The Louisiana State Penetentiary at Angola is the largest and most notorious prison in the US.  It was the setting for Dead Man Walking and has been featured in several other films and novels.  Since there is a museum there right outside the gate, it was worth a visit.  Angola began as a plantation and existed in the state's correctional system exactly as that well into the twentieth century.  Inmates - almost all black and almost all serving life sentences - were loaned out to neighboring plantations when they weren't busy working the sugar and cotton fields within the prison's 18,000 acres.  Today, there remains a not-entirely-metaphoric (or hyperbolic) argument that Angola is still a real-life functioning plantation on the Mississippi.  In the mid-twentieth century the state and national press began uncovering salacious horror stories of "life" inside this prison.  It was representative of the corrections approach in several deep-south states, where a system of "trustee" rule had taken hold where the staff selected inmates to administer work and discipline in the prison population.  Naturally, a great many of these "Trusty" bosses were violent offenders.  And thus a horrendous economy of torture and rape took hold and ruled the prison for decades and made national headlines.  Eventually a Supreme Court decision in 1971 forced an end to the state laws laying out the Trusty system in LA, MS, TX, and AR but the shadows of it continue on to this day.  In the early 1970's three inmates who had been active in the Black Panther movement within the prison attempting to combat the Trusty System were accused of killing a guard and placed in solitary confinement.  Two of the three remained in Solitary for 36 years until a visit two years ago from Detroit congressman John Conyers caused the state to move them out into the general population, while the third was paroled from solitary in 2001.  The Angola 3 are among the most well-known causes in prison reform activist circles today, along with Mumia Abul-Jamal.  There is heated rhetoric on both sides of these issues but at a place like Angola it is hard to imagine how these men stand rightly accused.

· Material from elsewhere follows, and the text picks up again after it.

[r2SCAN with independent particles and HSE06's gap, at 589 nm] Nb3 O6 Zr1 (space group R-3), gap: HSE06, wavelength: 589, thickness: 500: sub-direct-gap refractive index n(589 nm) = 3.06, birefringence Δn at 589 nm for a photon energy below the direct gap = 0.080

The prison today touts it's reforms in the last twenty years.  The museum is fairly open about the repuatation of the prison.  The warden, Burl Cain, is something of a celebrity - his name is all over everything and there are big photos of him in rescue gear helping out in Katrina.  They advertise their prison rodeo quite heavily and warden Cain is in a bunch of videos talking about a very spiritual approach to corrections.  That and work on the plantation - his theory is that if you work the convicts hard all day they'll be too tired to fight.

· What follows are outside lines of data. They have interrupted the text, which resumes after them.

Computed values

Calculations on the crystalline TaTiN2–a-HfSiO4 interface, with 4.5 O/nm² at the interface with r²SCAN (remark: a learned potential made the glass) yield a vacuum work function of the separated metal slab of 5.558 eV.
Calculations on the crystalline MoTa–a-Al2O3 interface, with 4.5 O/nm² at the interface with r²SCAN (remark: a learned potential made the glass) yield a vacuum work function of the separated metal slab of 4.968 eV and an unrelaxed work of separation of 2.011 J/m².
With r²SCAN, we obtain for the Ta3Ca–a-ZrO2 interface (remark: a learned potential made the glass) a vacuum work function of the separated metal slab of 2.935 eV and an unrelaxed work of separation of 3.447 J/m².
With r²SCAN, we obtain for the largely disordered Ba3Ru–a-HfO2 interface, with 2 O/nm² at the interface (remark: a learned potential made the glass) a vacuum work function of the separated metal slab of 2.527 eV and an unrelaxed work of separation of 2.767 J/m².
Calculations on RuTa on amorphous HfSiO4 with r²SCAN (remark: a learned potential made the glass) yield a vacuum work function of the separated metal slab of 4.089 eV and an unrelaxed work of separation of 1.857 J/m².
Calculations on the Tl3Ir–a-HfO2 interface with r²SCAN (remark: a learned potential made the glass) yield a vacuum work function of the separated metal slab of 3.537 eV and an unrelaxed work of separation of 0.350 J/m².
With r²SCAN, we obtain for the Al3Pd–a-HfO2 interface (remark: a learned potential made the glass) a vacuum work function of the separated metal slab of 4.126 eV and an unrelaxed work of separation of 2.020 J/m².
Calculations on the crystalline Zr3YC4–a-ZrO2 interface, with 2 O/nm² at the interface with r²SCAN (remark: a learned potential made the glass) yield a vacuum work function of the separated metal slab of 4.325 eV and an unrelaxed work of separation of 3.990 J/m².
Calculations on the CrRu–a-Al2O3 interface with r²SCAN (remark: a learned potential made the glass) yield a vacuum work function of the separated metal slab of 4.187 eV and an unrelaxed work of separation of 2.084 J/m².
Calculations on crystalline W3Au on amorphous Al2O3 with r²SCAN (remark: a learned potential made the glass) yield a vacuum work function of the separated metal slab of 4.882 eV and an unrelaxed work of separation of 2.243 J/m².
Calculations on CdCu on amorphous HfO2 with r²SCAN (remark: a learned potential made the glass) yield a vacuum work function of the separated metal slab of 3.975 eV and an unrelaxed work of separation of 0.668 J/m².
Calculations on the BaMg–a-HfSiO4 interface with r²SCAN (remark: a learned potential made the glass) yield a vacuum work function of the separated metal slab of 2.349 eV.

Prison is in every way one of my darkest fears.  I wonder where the line is that "normal" people fall across to end up there.  How many bad decisions or how much bad luck separate me from that existence?  Or is my skin color and income enough to protect me forever?  I don't know, there's probably some Freudian issues at work here, but it is an imposing thought.  It's important now and then to know that this world exists in America.